Overview
Job Title: Data Pipeline & Cloud Infrastructure Engineer
Location: Bengaluru
Experience: 4 to 6 Years
Education Qualification: Bachelor of Engineering (B.E.)
Mandatory Skills
- Data Pipeline
- AWS SageMaker
- AWS Glue
- AWS (EC2, Lambda, S3, Athena, CloudFormation, CodePipeline, CodeDeploy)
- Python
- PySpark
- DevOps
- Ansible
- Web Application Hosting
- Terraform
- Boto3
Skills to Evaluate
- AWS
- Data Pipelines
- Cloud Infrastructure
- AWS Glue
- Python
- PySpark
- Athena
- ETL
- DevOps
- CodePipeline
Job Description
We are looking for an experienced Data Pipeline & Cloud Infrastructure Engineer to design, build, and maintain scalable data pipelines and cloud infrastructure. The role requires expertise in AWS services, Python-based automation, and DevOps practices to support machine learning deployments and analytics platforms.
Roles & Responsibilities
1. Data Pipeline Development & Maintenance
- Design and maintain robust ETL pipelines for loading and enriching data for machine learning model consumption.
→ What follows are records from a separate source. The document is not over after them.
PBEsol predicts that a substitutional Pb impurity at the In site in Ti3InN (No. 12) (1 of 6 replaced) has a D(E) averaged from about 0.4 eV below to about 0.4 eV above E_F of 0.686 states/eV per atom.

DFT results

HSE06 hybrid DFT predicts that Mg-site Hg (Hg_Mg) in MgLa₂Cu₄Si₃ in #115 (1-in-4 replacement) has a substitution energy of 0.28 eV.
DFT-LDA gives P-site Co (Co_P) in wurtzite-derived Mg₂PN₃ (1-in-6 replacement) (remark: doubtful: it includes the strain energy of another functional's geometry) a substitution energy of 5.11 eV.
r2SCAN+D3(BJ)+SOC predicts that Nb-site Zr (Zr_Nb) (site 1 of 2) in niobium trisulfide-I (1-in-8 replacement) (remark: doubtful: it includes the strain energy of another functional's geometry) has a substitution energy of -1.46 eV.
r2SCAN meta-GGA predicts that Zn substituting for Mg in MgScCo4B4 in P4/mmm (1 in 4) has a substitution energy of 0.81 eV.
HSE06 hybrid DFT gives Te-site As (As_Te) in Fr₂ZnTe₂ in #15 (1-in-12 replacement) a substitution energy of 2.00 eV.
HSE06 hybrid DFT predicts that Se-site Br (Br_Se) (next to 1 In and 2 Sb) in Ba₂InSbSe₅ in #4 (1-in-20 replacement) (remark: doubtful: it includes the strain energy of another functional's geometry) has a substitution energy of 0.10 eV.
DFT-LDA gives S-site Cl (Cl_S) in Li₄SSe in #123 (1-in-4 replacement) (remark: doubtful: it includes the strain energy of another functional's geometry) a substitution energy of 1.28 eV.
r2SCAN+D4 predicts that Be-site As (As_Be) in beta-beryllium oxide (1-in-16 replacement) (remark: doubtful: it includes the strain energy of another functional's geometry) has a substitution energy of 9.50 eV.
MACE-MPA-0 (machine-learned potential) gives Ti-site Nb (Nb_Ti) in Ti₄Ir₇Si₆ in #229 (1-in-8 replacement) a substitution energy of 1.00 eV.
DFT-LDA predicts that Sn-site Mo (Mo_Sn) in Au₅Sn in #155 (1-in-4 replacement) (remark: doubtful: it includes the strain energy of another functional's geometry) has a substitution energy of 1.79 eV.
DFT (PBEsol) predicts that Pb substituting for In in HfPdIn in P31m (1 in 9) has a substitution energy of 0.66 eV.
DFT-LDA predicts that In-site Cd (Cd_In) (site 2 of 3) in Ag₂In₅ in #139 (1-in-25 replacement) (remark: doubtful: it includes the strain energy of another functional's geometry) has a substitution energy of 0.01 eV.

- Use AWS Glue, Athena, and S3, primarily leveraging Python (90%) and PySpark (10%).
- Implement logging, error handling, and notifications.
- Collaborate with Data Scientists to troubleshoot and resolve data pipeline issues.
2. Workload & Infrastructure Management
- Manage and secure EC2 workloads including Linux setup, SSH access, patching, and deployment of ML models.
- Maintain infrastructure provisioning using AWS CloudFormation and Terraform.
3. Web Application Hosting
- Host analytics applications using Python frameworks such as Streamlit on EC2.
- Manage ELB, SSL/TLS certificates, and Linux-based web hosting environments.
4. Monitoring & Reporting
- Generate and maintain regular reports (billing, cost consolidation, data usage stats, activity logs).
- Monitor infrastructure health and performance metrics proactively.
5. Ad-hoc Research Support
- Provision EC2 instances for temporary research projects and manage their lifecycle (access, teardown, cost control).
6. SageMaker Support
- Manage user roles, permissions, and domain configurations in AWS SageMaker.
- Provide infrastructure support for model deployment (no direct ML work).
7. Network & Access Management
- Manage VPC configurations, VPN access provisioning, and handle IP whitelisting.
- Support network security compliance requirements.
8. CI/CD & Deployment
- Maintain and deploy infrastructure using CloudFormation templates.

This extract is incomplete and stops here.